The first Cleveland Arts Prize to be awarded in the visual arts was given to a man who had set out to be a painter, but instead made an international reputation in a very different art form: gold jewelry. In 1961, the same year John Paul Miller was awarded the Arts Prize, examples of his work were included in an international exhibition at London’s Goldsmiths Hall.

Northeast Ohioans had known and admired Miller’s work since 1949, the year of his first appearance in the Cleveland Museum of Art’s annual May Show, which he won several times in the course of the next 25 years. Indeed, his distinctive creations were in a very real sense made possible by his dramatic rediscovery, as a young teacher at the Cleveland Institute of Art in the late 1940s, of the secret process of attaching tiny beads of gold to a gold surface without the use of solder, a technical feat that had been perfected by the ancient Romans and lost with the fall of the Roman Empire.

Born April 23, 1918, in Huntington, Pennsylvania, as a young boy Miller (whose mother died when he was two) moved with his family to Cleveland.
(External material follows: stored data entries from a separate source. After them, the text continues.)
Pd 3.785 -7.561 6.739
K -3.735 -3.773 6.729
Pd 0.007 -3.774 6.705
K 3.753 -3.779 6.725
Pd 0.004 -11.343 6.808
S -5.017 -8.76 8.343
S -2.549 -6.365 8.347
S 2.579 -8.774 8.409
S 4.985 -6.352 8.413
S 1.191 -5.005 8.384
S -1.183 -2.537 8.369
S 1.285 -12.563 8.47
S -1.29 -10.112 8.463
Sn -3.781 -7.566 10.03
K 0.001 -15.101 10.067
Sn 0.002 -11.329 10.066
K 0 -7.572 10.066
Sn 3.782 -7.566 10.103
K -3.769 -3.78 10.067
Sn 0.001 -3.764 10.068
K 3.772 -3.78 10.067
S -1.281 -12.562 11.663
S 1.293 -10.111 11.668
S -2.577 -8.774 11.725
S -4.984 -6.35 11.72
S 5.019 -8.759 11.79
S 2.55 -6.364 11.786
S -1.19 -5.005 11.75
S 1.185 -2.537 11.766
Pd -0.002 -11.338 13.324
Pd -3.785 -7.562 13.392
K -3.751 -3.778 13.409
K 3.737 -3.773 13.405

Pd in place of one Sn atom (K16Pd9S32Sn7, charge -1, atomic moments summing to 0.7 μB), loosely relaxed in r2SCAN+rVV10:
64
Lattice="-7.5655 -7.5655 0 7.5655 -7.5655 0 0 0 13.4251" pbc="T T T"
K -0.03 -15.028 0.011
K 0.028 -7.652 0.015
Pd 3.783 -7.56 0.033
S -1.218 -12.309 1.589
S 1.186 -10.393 1.622
S -2.587 -8.779 1.623
S -4.982 -6.343 1.613
S 5.006 -8.743 1.702
S 2.558 -6.376 1.695
S -1.195 -5.011 1.655
S 1.191 -2.559 1.67
Sn -3.781 -7.553 3.305
K 0.001 -14.876 3.354
Pd 0.002 -11.422 3.354
K -3.675 -11.342 3.354
K 3.677 -11.342 3.355
K 0 -7.865 3.355
Sn 3.783 -7.553 3.402
Sn 0.001 -3.798 3.355
S -5.004 -8.743 5.005
S -2.556 -6.376 5.012
S -1.19 -2.559 5.039
S 1.219 -12.31 5.121
S -1.184 -10.394 5.088
S 2.589 -8.779 5.083
S 4.984 -6.343 5.094
S 1.196 -5.011 5.054
K 0.032 -15.029 6.697
K -0.026 -7.652 6.694
Pd -3.781 -7.56 6.673
Pd 3.784 -7.563 6.739
K -3.76 -3.778 6.718
Pd 0.007 -3.775 6.71
K 3.776 -3.776 6.713
Pd 0.007 -11.343 6.836
S -5.004 -8.765 8.337
S -2.557 -6.358 8.344
S 2.581 -8.772 8.403
S 4.984 -6.355 8.408
S 1.202 -4.997 8.382
S -1.195 -2.549 8.369
S 1.272 -12.573 8.465
S -1.271 -10.106 8.453
Sn -3.78 -7.566 10.029
K 0 -15.12 10.067
Sn 0.001 -11.332 10.067
K 0.001 -7.562 10.067
Sn 3.782 -7.566 10.103
K -3.768 -3.779 10.068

There he attended Hough Elementary School and Shaker Heights High School, Saturday morning classes at the Cleveland Museum of Art and later at the Cleveland School of Art (CSA), where he studied enameling with Kenneth Bates, awakened an interest in painting and design. And in the fall of 1936, Miller enrolled in CSA’s industrial design program.

It was the accomplished silver jewelry of a fellow first-year student, Frederick A. Miller, that made John Paul want to master the techniques of working with silver. Soon he was producing rings and brooches, drawing on what would remain two lifelong sources of inspiration: classical music and the natural world. He would also be deeply influenced by several of his teachers: Kay Dorn Cass, Paul Travis, Walter Sinz, Carl Gaertner and Viktor Schreckengost. John Paul and Fred Miller would later share a studio, influencing and enriching one another’s work, for many years.
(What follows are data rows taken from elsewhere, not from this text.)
C 4.947 4.343 7.684
C 0.006 4.383 7.684
C 1.36 6.454 7.704
Te 0.105 -0.061 7.793
C 5.039 -2.91 8.209
C 3.877 -0.736 8.205
C 6.285 -0.668 8.198
C 2.513 1.438 8.221
C 5.007 1.416 8.201
C 3.721 3.61 8.198
C 1.277 3.675 8.201
C 2.576 5.729 8.205
C 0.011 5.824 8.221
C 7.513 -2.588 8.294
C 5.998 3.506 8.294
C 1.807 -1.044 8.419
C 5.038 -2.909 9.786
C 7.516 -2.821 9.822
C 1.56 -0.901 9.765
C 3.848 -0.725 9.792
C 6.298 -0.697 9.785
C 2.514 1.438 9.786
C 5.032 1.442 9.783
C 1.266 3.64 9.783
C 3.752 3.613 9.785
C 6.201 3.62 9.822
C 2.552 5.749 9.792
C 0.011 5.823 9.786
C 7.474 -4.315 10.245
C 3.798 -2.193 10.3
C 6.278 -2.14 10.319
C 2.596 -0.018 10.326
C 5.066 0.006 10.311
C 1.259 2.188 10.315
C 3.773 2.168 10.299
C 6.286 2.175 10.315
C 2.527 4.328 10.311
C 0.009 4.367 10.299
C 4.992 4.352 10.319
C 1.313 6.48 10.326
C 3.786 -2.187 11.844
C 0 0 11.798
C 2.541 -0.005 11.848
C 1.267 2.18 11.845
C 3.78 2.173 11.844
C 6.297 2.172 11.845
C 0.008 4.359 11.844
C 1.275 6.521 11.848
C 6.289 -2.171 11.85
C 5.048 0.001 11.851
C 2.523 4.347 11.851
C 5.024 4.358 11.85
C 6.294 -3.634 12.348
C 1.264 0.72 12.334
C 0.008 7.264 12.334
C 2.529 -1.461 12.358
C 5.039 -1.453 12.365
C 3.788 0.724 12.365
C 6.301 0.724 12.363
C 0.004 2.906 12.357
C 2.523 2.9 12.363
C 5.037 2.902 12.357
C 1.267 5.077 12.365
C 3.777 5.082 12.365
C 6.296 -3.636 13.889
C 2.524 -1.458 13.896
C 5.038 -1.455 13.9
C 1.261 0.721 13.883
C 3.784 0.724 13.899
C 6.3 0.724 13.898
C 0.005 2.904 13.895
C 2.522 2.901 13.898
C 5.039 2.903 13.895
C 1.264 5.08 13.899
C 3.778 5.084 13.9
C 0.006 7.266 13.883
C 5.038 -2.909 14.408
C 1.263 -0.73 14.401
C 3.781 -0.729 14.411
C 6.298 -0.729 14.41
C 0.004 1.449 14.402
C 2.521 1.448 14.405
C 5.04 1.451 14.411
C 1.263 3.628 14.411
C 3.78 3.629 14.41
C 6.298 3.631 14.402
C 0.006 5.812 14.405
C 2.521 5.809 14.411
C 5.038 -2.909 15.946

After graduating in 1940, John Paul taught for a year at CSA before he found himself learning to drive an Army tank. Perhaps prophetically, he was to spend his entire tour of duty illustrating field manuals on tank tactics at Fort Knox, Kentucky (famous as the repository of the U.S. government’s gold supply). In any case, he became obsessed with the idea of rediscovering the lost Roman technique of gold granulation.
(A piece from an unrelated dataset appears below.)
Relaxed structures: Cmcm ZrSi2(010) on R-3m LiCoO2(10-14)

5 cells of ZrSi2(010) on 4 of LiCoO2(10-14), with [201] along [4-40-1]; the film is strained by −3.0% and −3.3% in the plane and +2.9% along its normal. The learned potential PET-MAD placed the film on the substrate, for up to three pairs of terminations. DFT then relaxed up to 6 Å on each side of the interface, with the rest of the substrate held and the rest of the film rigid, and the same atoms of each slab alone.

It was shortly after returning to his faculty position at CSA in 1946 (the school’s name was changed to the Cleveland Institute of Art in 1949) when he came across a treatise written by an archeologist at the American Academy in Rome that speculated on the ancient technique of granulation. It was enough to push Miller in the right direction. It seems gold melts at a much lower temperature in the presence of copper than either metal does normally. By causing copper to oxidize on the surface of gold granules, then heating the gold, Miller provoked a reaction that allowed him to join even larger pieces of gold with no visible joints, making possible the creation of exquisite shapes and designs.

His work was to win attention at 1953’s Designer Craftsman U.S.A. show and one-man shows at the Art Institute of Chicago (1957) and New York’s Museum of Contemporary Crafts (1964), as well as international recognition at the Brussels World’s Fair, the Objects U.S.A. traveling exhibition (1970), the Museum Bellerive in Zurich (1971), the Vatican Exhibition of American Crafts, and the Great Jewelry of the Ages exhibition at the Victoria and Albert Museum in London. In 1994, the American Craft Council presented him with its gold medal for artistic excellence. His work is owned by the Cleveland Museum of Art, the Renwick Gallery of the Smithsonian Institution, the Museum of Contemporary Arts and Design in New York City, the Minnesota Museum of American Art in St. Paul, Vassar College, Yale University, and the Fleischman Collection.

For the 40th anniversary of the Cleveland Arts Prize, he was asked to create a gold seal ring to be given to recipients of the newly created Robert P. Bergman Prize.